In this style of living wall art, you can start small by reusing out-dated wall hangings or discarded frames. We started our craft adventure at Goodwill, an easy place to find an inexpensive backing for your piece. We gathered framed art here, but you can use boards, drift wood or virtually anything flat enough to use as a backing.

Next stop (and undoubtably the most fun), was the nursery. There we picked up several Tillandsias, commonly known as air-plants, reindeer moss, and lichens. These species of greenery work well with living walls because they don't need soil, and require little maintenance. All you need is a spray bottle to mist them once a week. You can also use fertilizer once a month to give them some extra love.

The possibilities with these little guys are endless. Create shapes, different dimensions and ecosystems. Keep it as simple or embellish with as many plant objects of your choosing. In the frame below, the inscription below was used a guide---a sort of hidden message in the mini garden intended for the person who will receive your gift.

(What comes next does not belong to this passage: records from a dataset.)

Computed values

With MACE-MPA-0+D3(BJ) (machine-learned potential), we obtain for a neutral vacant Sr site (next to 3 Cd, 4 Ge and 1 Hg) in CdGe2HgSr4 (#166) (32-atom host supercell, chemical potentials taken from the elemental phases) an energy of formation of 1.68 eV.
Calculations on Ca2Cd6GeSi (#99) with DFT-r2SCAN yield a near-Fermi-level density of states (DOS, window half-width ≈ 0.4 eV) of 0.355 states/eV per atom.
Calculations on La8O4SeS7 (P1) with DFT-HSE06 (remark: doubtful: it includes the strain energy of another functional's geometry) yield a mixing energy relative to La2OSe2 and La2OS2 in the P21/c structure of 5.499 meV/atom.
Calculations on the (001) surface of rock-salt YAs (Fm-3m) (11.7 Å film) with DFT-PBEsol yield a surface energy γ of 0.78 J/m^2.
With DFT-PBEsol, we obtain for a neutral vacant Zn site (site 3 of 3) in Cd3MgO8Zn4 (#8) (supercell size: 32 atoms) (remark: doubtful: the moment doesn't fit the electron count, so bands are partly filled on this k-mesh) a net spin magnetisation per cell of 1.8 Bohr magnetons and a largest local magnetic moment (spin contribution) of 0.303 Bohr magnetons.
Calculations on a substitutional In impurity at the Sn site (site 2 of 2) in MgO6Sn2Zn (#146) (1 of 8 replaced) with DFT-PBE yield a substitutional energy of 2.14 eV.
With DFT-PBE, we obtain for the (010) surface of TiSi (Cmmm) (8.4 Å film) a mean nearest-neighbour (NN) spacing of 2.643 Å, a film thickness t from the outermost nuclear positions of 6.309 Å and a shortest interatomic distance d_min of 2.642 Å.
Calculations on the tin(II) sulfide(0 1 0) surface (#62) (thickness t = 6.0 Å) with DFT-r2SCAN yield an E_vac − E_VBM of 5.01 eV. In the lab, SnS (Pnma) shows an ionisation energy of 4.71 eV (single crystal, 300 K, XPS).
Calculations on the SeTe5(1 0 0) surface (#5) (thickness t = 17.6 Å) with DFT (LDA) yield a surface energy γ of 0.62 J/m^2.
Calculations on Al3As2In3P3Sb (#6) with GFN1-xTB (tight binding) yield an atomic volume of 24.3 Å³ per atom.
With DFT-r2SCAN, we obtain for a neutral Hf-on-V antisite in HfVH4 (R-3m) (24-atom cell, from the pure elements) (remark: doubtful: it includes the strain energy of another functional's geometry) an energy of formation of -0.90 eV.
Calculations on C16 FeZr2 with DFT-PBEsol yield an enthalpy of formation of -0.18 eV/atom.
Calculations on neutral interstitial Li in AsClTi (#156) ((0001)-oriented, in-plane biaxial strain of +1%, supercell size 27 atoms) with PBE+D3(BJ) yield a largest displacement of a host atom of 0.097 Å.
With DFT-PBEsol, we obtain for the (0001) surface of trigonal Te (P3121) (10.0 Å film) a mean nearest-neighbour (NN) spacing of 2.801 Å, a film thickness t from the outermost nuclear positions of 7.260 Å and a shortest interatomic distance d_min of 2.726 Å.
Calculations on neutral As on the B site in As4BGa3 (#215) (32-atom host supercell, chemical potentials taken from the elemental phases) with DFT-PBE yield an energy of formation of 0.41 eV.
Calculations on a two-dimensional crystal of boron nitride (#187) (1 monolayer) with rVV10 yield a mean nearest-neighbour (NN) spacing of 1.454 Å, a distance between the outermost atomic planes of 0.000 Å and a lattice parameter a of 2.519 Å.
Calculations on AlBP2 (P-4m2) with PET-OMat-S (machine-learned potential) (remark: doubtful: the cell and its end members may not have kept one structure) yield a mixing energy relative to BP and AlP in the F-43m structure of 258.0 meV/atom.
Calculations on Na6S5O (P31m) with DFT-r2SCAN yield a lattice parameter a of 7.416 Å and a c of 5.291 Å.
Calculations on the CaCd2Sb2(10-11) surface (#164) (thickness t = 7.1 Å) with HSE06@PBE yield an E_vac − E_VBM of 4.77 eV.
With DFT (LDA), we obtain for chromium sulfur bromide (#59) a largest local magnetic moment (spin contribution) of 2.711 Bohr magnetons. Experimentally, CrSBr (Pmmn) has an ordered moment of 3.09 μB (orthorhombic FeOCl-type, for Cr, 1.8 K, neutron powder diffraction).
With DFT-PBE, we obtain for Si substituting for Sb in Ta3Sb (Pm-3n) (1 in 8) a near-Fermi-level density of states (DOS, window half-width ≈ 0.4 eV) of 0.523 states/eV per atom.
Calculations on a substitutional As impurity at the Si site in Cu4Si2Zr3 (#189) (with 25% arsenic) with revTPSS yield a near-Fermi-level density of states (DOS, window half-width ≈ 0.4 eV) of 0.419 states/eV per atom.
Calculations on a neutral vacant Cu site in CuNi2O4 (#227) (28-atom host supercell, chemical potentials taken from the elemental phases) with DFT-PBEsol (remark: doubtful) yield an energy of formation of 1.36 eV.
Calculations on CSnZr2 MAX phase with DFT (LDA) yield a near-Fermi-level density of states (DOS, window half-width ≈ 0.4 eV) of 0.391 states/eV per atom.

You wouldn't believe it, but Lavinia completed the first several wall hangings in less than an hour---which means you most certainly have plenty of time left to make one in time for the holiday!

Once you've got the hang of this, you can set your sights on more lofty projects! Paige is currently in London and shot this picture of their only living wall, 10 stories tall, its beauty is unparalleled. Happy crafting and Happy Holidays! Enjoy.